London calling

DEREK VAN DIEST -- Sun Media

, Last Updated: 7:57 AM ET

To Jordan Ongaro and Chris Martinez it's an opportunity of a lifetime.

A chance to go to England and show that Canadian kids can play professional soccer.

At least that's the goal as the two leave for London today to attend a weeklong evaluation camp.

"I'm going to go there with the mindset that I'm one of them and just try my hardest," said Ongaro, 15.

"I know it's going to be hard to play (over) there, so I'm just going to try my best."

Set up in part by Ongaro's uncle Ross, who runs the soccer academy at Archbishop O'Leary high school, the two players are vying for youth club spots on the various professional teams expected to scout the camp.

"There have been players in the past that have gone to England to try out for teams," said Ross.

"There is a FIFA agent who scouts local players and has just started in the last year and a half looking at Canadian players.

"There are more and more kids going over the pond for a chance to be seen and be scouted. If they make it that's great.

"If they don't, they come home. But at least they got the chance."

Ongaro is a striker in the ninth grade at J.J. Bowlen junior high. Martinez, 17, is a defender in the 11th grade at O'Leary and is a member of the school's soccer academy.

Both play locally for the Edmonton Internazionale Soccer Club's under-18 squad. Martinez was also a member of the Canadian team that competed at a tournament in Trinidad and Tobago last summer.

Ross, who is accompanying the two players to England, believes they both have a chance of earning a spot on an English youth team.

"Chris is coming back from an injury right now. He broke his ankle in December, but he's 95% recovered from that injury so we're hoping he can show what he's good at," Ross said.

"Jordan is a goalscorer and with the younger kids I think he's got a chance.

"Chris is in a little tougher because he only has one year of youth soccer left. So he's got to make something of it right now where Jordan has three years of it. We hope they both do well and play confident."

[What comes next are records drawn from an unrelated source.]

Relaxed structures: P-3m1 Tm2O2S(0001) on Pmn21 Ag3PS4(010)

4 cells of Tm2O2S(0001) on 1 of Ag3PS4(010), with [1-100] along [001]; the film is strained by +2.0% and +1.1% in the plane and −1.2% along its normal. The learned potential PET-MAD placed the film on the substrate, for up to three pairs of terminations. DFT then relaxed up to 6 Å on each side of the interface, with the rest of the substrate held and the rest of the film rigid, and the same atoms of each slab alone.

The interface (24 Ag, 24 O, 8 P, 44 S and 24 Tm atoms), relaxed in r2SCAN+rVV10:
124
Lattice="6.4887 0 0 0 7.5571 0 0 0 60.48" pbc="T T F"
S 6.057 2.116 7.407
S 6.057 5.45 7.414
Ag 3.854 1.743 8.386
P 0.174 3.782 8.45
S 2.227 3.775 8.45
Ag 3.85 5.804 8.396
Ag 6.319 0.006 8.869
S 2.489 0 9.459
S 5.776 3.778 10.344
Ag 3.12 3.776 10.845
P 3.419 0 11.305
S 5.467 7.554 11.283
Ag 0.328 2.185 11.956
Ag 0.328 5.371 11.957
S 2.776 1.675 12.314
S 2.776 5.882 12.314
S 6.021 2.103 14.442
S 6.021 5.454 14.442
Ag 3.581 1.687 14.76
Ag 3.581 5.87 14.76
P 0.167 3.778 15.467
S 2.207 3.778 15.484
Ag 6.468 0 15.802
S 2.545 0 16.282
S 5.789 3.778 17.329
Ag 3.223 3.778 17.808
P 3.411 0 18.144
S 5.451 0 18.126
Ag 0.337 2.092 18.85
Ag 0.337 5.465 18.85
S 2.776 1.675 19.168
S 2.776 5.882 19.168
S 6.021 2.103 21.297
S 6.021 5.454 21.297
Ag 3.581 1.687 21.615
Ag 3.581 5.87 21.615
P 0.167 3.778 22.321
S 2.207 3.778 22.339
Ag 6.468 0 22.657
S 2.545 0 23.137
S 5.789 3.778 24.183
Ag 3.223 3.778 24.663
P 3.411 0 24.998
S 5.451 0 24.981
Ag 0.337 2.092 25.705
Ag 0.337 5.465 25.705
S 2.776 1.675 26.023
S 2.776 5.882 26.023
S 6.021 2.103 28.151
S 6.021 5.454 28.151
Ag 3.597 1.624 28.481
Ag 3.597 5.93 28.48
S 2.217 3.778 29.077
P 0.182 3.778 29.17
Ag 6.375 0 29.569
S 2.506 7.555 29.999
S 5.797 3.776 31.05
Ag 3.246 3.773 31.359
P 3.349 7.553 31.881
S 5.411 7.553 31.94
Ag 0.195 2.175 32.719
Ag 0.195 5.375 32.72
S 2.72 1.747 32.769
S 2.72 5.801 32.768
O 0.244 1.906 35.027
O 0.244 5.638 35.028
O 3.578 3.772 35.131
O 3.602 7.55 35.2
Tm 2.52 1.877 35.593
Tm 2.52 5.667 35.592
Tm 5.697 7.55 35.643
Tm 5.683 3.772 35.693
S 1.387 3.771 37.441
S 1.371 7.55 37.43
S 4.636 1.883 37.474
S 4.636 5.66 37.474
Tm 0.302 1.883 39.274
Tm 3.544 3.771 39.277
Tm 0.302 5.66 39.274
Tm 3.544 7.55 39.276
O 2.467 1.88 39.822
O 5.714 3.771 39.827
O 2.467 5.662 39.822
O 5.713 7.55 39.825
O 0.295 1.882 41.486
O 3.539 3.771 41.486
O 0.295 5.661 41.486
O 3.539 7.55 41.486
Tm 2.462 1.882 42.032
Tm 5.706 3.771 42.032
Tm 2.462 5.66 42.032
Tm 5.706 7.55 42.032
S 4.626 1.881 43.849
S 1.381 3.77 43.849
S 4.626 5.659 43.849
S 1.381 7.549 43.849
Tm 0.3 1.881 45.667
Tm 3.545 3.77 45.667
Tm 0.3 5.659 45.667
Tm 3.545 7.549 45.667
O 2.468 1.881 46.214
O 5.712 3.77 46.214
O 2.468 5.66 46.214
O 5.712 7.549 46.214
O 0.295 1.882 47.884
O 3.539 3.771 47.884
O 0.295 5.661 47.884
O 3.539 7.55 47.884
Tm 2.466 1.881 48.484
Tm 5.71 3.77 48.484
Tm 2.466 5.659 48.484
Tm 5.71 7.549 48.484
S 4.628 1.881 50.361
S 1.383 3.77 50.361
S 4.628 5.659 50.361
S 1.383 7.548 50.361
Tm 0.3 1.879 52.245
Tm 3.544 3.768 52.245
Tm 0.3 5.657 52.245
Tm 3.544 7.547 52.245
O 2.465 1.879 52.844
O 5.709 3.769 52.844
O 2.465 5.658 52.844
O 5.709 7.547 52.844

The strained slab of P-3m1 Tm2O2S(0001) alone (24 O, 12 S and 24 Tm atoms), relaxed in r2SCAN+rVV10:
60
Lattice="6.4887 0 0 0 7.5571 0 0 0 32" pbc="T T F"
O 0.279 1.878 7.224
O 3.523 3.768 7.224
O 0.279 5.657 7.224
O 3.523 7.546 7.224
Tm 2.443 1.879 7.791
Tm 5.687 3.768 7.791
Tm 2.443 5.657 7.791
Tm 5.687 7.546 7.791
S 4.604 1.878 9.616
S 1.36 3.768 9.616
S 4.604 5.657 9.616
S 1.36 7.546 9.616
Tm 0.276 1.878 11.441
Tm 3.521 3.768 11.441
Tm 0.276 5.657 11.441
Tm 3.521 7.546 11.441
O 2.444 1.878 11.99
O 5.689 3.768 11.99
O 2.444 5.657 11.99
O 5.689 7.546 11.99
O 0.272 1.879 13.658
O 3.516 3.768 13.658
O 0.272 5.657 13.658
O 3.516 7.546 13.658
Tm 2.438 1.878 14.205
Tm 5.683 3.768 14.205
Tm 2.438 5.657 14.205
Tm 5.683 7.546 14.205
S 4.602 1.878 16.022
S 1.358 3.767 16.022
S 4.602 5.656 16.022
S 1.358 7.545 16.022
Tm 0.277 1.877 17.84
Tm 3.521 3.767 17.84
Tm 0.277 5.656 17.84
Tm 3.521 7.545 17.84
O 2.444 1.878 18.386
O 5.689 3.767 18.386
O 2.444 5.656 18.386
O 5.689 7.546 18.386
O 0.272 1.879 20.057
O 3.516 3.768 20.057
O 0.272 5.657 20.057
O 3.516 7.546 20.057
Tm 2.442 1.877 20.657
Tm 5.686 3.767 20.657
Tm 2.442 5.656 20.657
Tm 5.686 7.545 20.657
S 4.604 1.877 22.534
S 1.36 3.767 22.534
S 4.604 5.656 22.534
S 1.36 7.545 22.534
Tm 0.276 1.875 24.418
Tm 3.521 3.765 24.418
Tm 0.276 5.654 24.418
Tm 3.521 7.543 24.418
O 2.441 1.876 25.017
O 5.686 3.765 25.017
O 2.441 5.655 25.017
O 5.686 7.544 25.017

Getting over the stigma of being a Canadian soccer player maybe one of the biggest challenges facing the two in England. It would be similar to an English hockey player coming to Canada for a junior tryout.

However, both have European passports due to their parents Italian ancestry, which is a big advantage.

"That is huge," Ross said. "It's a major bonus because you're not considered an import in Europe."

Through the academy at O'Leary Ross and his staff are constantly trying to identify players that are able to go to the next level.

Over the past six years they have sent a number of players to colleges in the United States, and a few have gone abroad to South America, Central America and Europe to pursue a professional careers.

"Sometimes it works and sometimes it doesn't work for various reasons," Ross said. "As long as someone has the ambition to keep going you have to have opportunities for them. This is just another opportunity for the kids."

Both players are hoping to make the most of the opportunities presented to them. However they both admit not really knowing what to expect when they get to London.

"I think this is going to be a little different than going with Canada to Trinidad," Martinez said.

"I'm hoping to go down there, play well and just try my best. Hopefully they like me and I'll go from there."